There are two ways to modulate the four-quadrant converter. The first one is called bipolar modulation, where \(S_1\), \(S_4\) and \(S_2\), \(S_3\) are switched in pairs and in a complementary way. When \(S_1\) and \(S_4\) are on, \(V_s\) is obtained on the terminal of the DC machine. When \(S_2\) and \(S_3\) are on, \(-V_s\) is obtained on the terminal of the DC machine. When pulse-width modulation is used, the output voltage is switched between \(V_s\) and \(-V_s\), that’s why it is called bipolar PWM.

This slide shows the block diagram and the triangular carrier waveform based bipolar PWM method of the 4-quadrant converter. The average output voltage can be related to the duty cycles by

\[ \bar{V}_o = d_1V_s - d_2V_s = (2d_1-1)V_s. \]

A second way to modulate the 4-quadrant converter is the unipolar modulation. As the name indicates, the output of the converter is switched either between \(V_s\) and 0, or between \(-V_s\) and 0. This is done by generating the positive half of the reference voltage in from left half bridge, and the negative half of the reference voltage from the right half bridge.

This slide shows the block diagram and the triangular carrier waveform based unipolar PWM method of the 4-quadrant converter. The average output voltage can be related to the duty cycles by

\[ \bar{V}_o = d_1V_s - d_3V_s. \]

As we can see from the waveform, \(V_{ref}/2\) is generated from the left half bridge, while \(-V_{ref}/2\) is generated from the right half bridge. The output is only switching between 0 and \(V_s\) (or 0 and \(-V_s\) if the reference is a negative voltage), therefore, compared to the bipolar modulation, it delivers less voltage and current ripples.

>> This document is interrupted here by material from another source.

0.0337, 0.212, 0.6015], ["Sr", 0.5151, 0.9985, 0.9483], ["Sr", 0.0293, 0.7097, 0.9072], ["Sr", 0.478, 0.6249, 0.9313], ["O", 0.4825, 0.4492, 0.8943], ["O", 0.3011, 0.2532, 0.7895], ["O", 0.7661, 0.7204, 0.4303], ["O", 0.9873, 0.0971, 0.8871], ["O", 0.212, 0.151, 0.548], ["Sr", 0.9946, 0.2339, 0.4359], ["Sr", 0.4623, 0.3588, 0.644], ["O", 0.5412, 0.2068, 0.9628], ["O", 0.6044, 0.1362, 0.8014], ["O", 0.3294, 0.6076, 0.7356], ["O", 0.8245, 0.3085, 0.6536], ["Sr", 0.1257, 0.8828, 0.6673], ["Sr", 0.9139, 0.9815, 0.9352], ["Sr", 0.601, 0.665, 0.6103], ["Sr", 0.9999, 0.1479, 0.529], ["Sr", 0.0037, 0.9396, 0.852], ["O", 0.7536, 0.9233, 0.8225], ["Sr", 0.721, 0.4686, 0.6658], ["O", 0.947, 0.2862, 0.9581], ["O", 0.9703, 0.4428, 0.4222], ["Sr", 0.6056, 0.936, 0.7782], ["O", 0.1675, 0.5546, 0.5331], ["Sr", 0.5594, 0.7891, 0.5355], ["O", 0.3976, 0.4034, 0.4096], ["Sr", 0.2399, 0.5216, 0.6823], ["O", 0.4481, 0.8027, 0.967], ["O", 0.8831, 0.0139, 0.566], ["O", 0.0349, 0.0419, 0.4169], ["O", 0.7468, 0.2674, 0.5534], ["O", 0.5538, 0.41, 0.6992], ["Sr", 0.965, 0.2946, 0.8916], ["O", 0.2196, 0.0251, 0.8423], ["O", 0.461, 0.1904, 0.6102], ["Sr", 0.0795, 0.9789, 0.5834], ["O", 0.0315, 0.5043, 0.896], ["O", 0.0985, 0.1117, 0.9746], ["Sr", 0.5092, 0.0377, 0.4657], ["Sr", 0.7895, 0.9905, 0.4424], ["Sr", 0.9688, 0.3591, 0.7436], ["O", 0.0047, 0.3381, 0.5056], ["O", 0.4434, 0.9294, 0.4133], ["O", 0.3094, 0.0013, 0.9531], ["Sr", 0.8017, 0.8642, 0.6008], ["O", 0.8826, 0.8627, 0.9868], ["Sr", 0.5672, 0.2926, 0.7569], ["O", 0.9887, 0.1965, 0.7065], ["O", 0.73, 0.0124, 0.6501], ["O", 0.7586, 0.6808, 0.6514], ["Sr", 0.3648, 0.8806, 0.8678], ["O", 0.5277, 0.4652, 0.7859], ["O", 0.3665, 0.3535, 0.9756], ["Sr", 0.5371, 0.0146, 0.6262], ["O", 0.6079, 0.4643, 0.6111], ["Sr", 0.2425, 0.4681, 0.8937], ["Sr", 0.7646, 0.4962, 0.4214], ["O", 0.257, 0.9701, 0.6214], ["O", 0.4314, 0.7076, 0.5799], ["Sr", 0.8173, 0.1227, 0.7892], ["O", 0.7103, 0.4976, 0.4831], ["O", 0.2788, 0.5827, 0.9475], ["O", 0.8592, 0.1129, 0.4853], ["Sr", 0.0281, 0.3217, 0.6567], ["O", 0.9788, 0.6829, 0.489], ["O", 0.2633, 0.5381, 0.8352], ["Sr", 0.7135, 0.7693, 0.8654], ["Sr", 0.0893, 0.3934, 0.5661], ["Sr", 0.6717, 0.0995, 0.8615], ["O", 0.7651, 0.2868, 0.8674], ["Sr", 0.0778, 0.5054, 0.4772], ["Sr", 0.1414, 0.2141, 0.8254], ["O", 0.0018, 0.013, 0.7913], ["O", 0.4817, 0.0691, 0.8845], ["Sr", 0.3508, 0.0048, 0.5472], ["O", 0.1921, 0.8895, 0.7294], ["Sr", 0.6893, 0.4473, 0.8978], ["Sr", 0.7868, 0.1644, 0.6968], ["O", 0.7709, 0.4562, 0.9555], ["O", 0.7874, 0.0009, 0.741], ["Sr", 0.3793, 0.8114, 0.7361]]}, "definitions": "The barrier for holes is the channel's valence edge less the insulator's, and that for electrons is the insulator's conduction edge less the channel's. By our own rule, the glass's valence edge passes over one filled level for every 20 anions, which in oxides usually puts it 0.2 to 0.7 eV under the highest, and with nitrogen can put it further. Its conduction edge passes over up to as many empty levels that are spread over fewer than ten atoms.", "run_times": ["r²SCAN and HSE06 on the channel's crystal in our DFT code (8 atoms): 322 s on 16 vCPUs (Intel Xeon).", "melt, quench and vibrations of the glass with PET-MAD, 6 runs (100 atoms): 852 to 1,405 s each on 4 vCPUs (AMD EPYC, Intel Xeon).", "r²SCAN relaxation of the glass in our DFT code, 6 runs (100 atoms): 129 to 1,080 s each on 16 vCPUs (AMD EPYC, Intel Xeon).", "levels of the glass in our DFT code, once with HSE06 and twice with dielectric-dependent PBE0, 6 runs (100 atoms): 289 to 394 s each on 16 vCPUs (AMD EPYC, Intel Xeon).", "melt and quench of the insulator on the channel with PET-MAD, 10 runs (238 atoms): 658 to 1,352 s each on 16 vCPUs (AMD EPYC, Intel Xeon).", "r²SCAN relaxation of the stack in our DFT code, 10 runs (238 atoms): 354 to 1,083 s each on 16 vCPUs (AMD EPYC, Intel Xeon)."]}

The last question to be answered for the DC drive is where the DC source comes from. In electric car applications, batteries are often used.

In industrial or household applications, DC power is often obtained by rectifying the AC power. The power converter to convert AC power to DC power is called a rectifier. Based on whether active semiconductors or passive semiconductors (diodes) are used, they can be classified into active rectifiers and active rectifiers.

Only the active rectifier can enable bi-directional power flow between AC and DC, so in applications like V2G (vehicle to grid), a active rectifier is needed.

21.6. Homework

The homework is for you to practice the calculation of DC drive performances.

Please first try to work it out yourself, and click the hidden content below to check your answer.

Show code cell source Hide code cell source

import numpy as np
Km = 50.0 # machine constant
Ra = 0.2  # armature resistance
Vin = 200.0 # maximum supplying voltage
IR  = 50.0  # maximum current from the converter
phiP = 0.04 # flux per pole

# question a
T = 75.0 # torque
# max speed <- max induced voltage
Ia = T/(Km*phiP)
emax = Vin - Ia*Ra
omega_max = emax/(Km*phiP)
n_max = omega_max*60/(2*np.pi)

print(f'a) The maximum speed is {n_max:.3f} rpm.')

# question b
# phiP = Kf*If
If = 2.0
Kf = phiP/If
print(f'b) The field constant is {Kf:.3f} H.')

# question c
# for SEF motor, T = KmKfIfIa
Ia = 50.0 # max current
If = T/(Km*Kf*Ia)
print(f'c) The field current is {If:.3f} A.')

# question d
# first get induced voltage, then Kirchhoff law
n = 1000.0
omega = n/60.0*np.pi*2
e = Km*Kf*If*omega
Vo = e+Ia*Ra
print(f'd) The voltage of the DC-DC converter is {Vo:.3f} V.')

a) The maximum speed is 919.120 rpm.
b) The field constant is 0.020 H.
c) The field current is 1.500 A.
d) The voltage of the DC-DC converter is 167.080 V.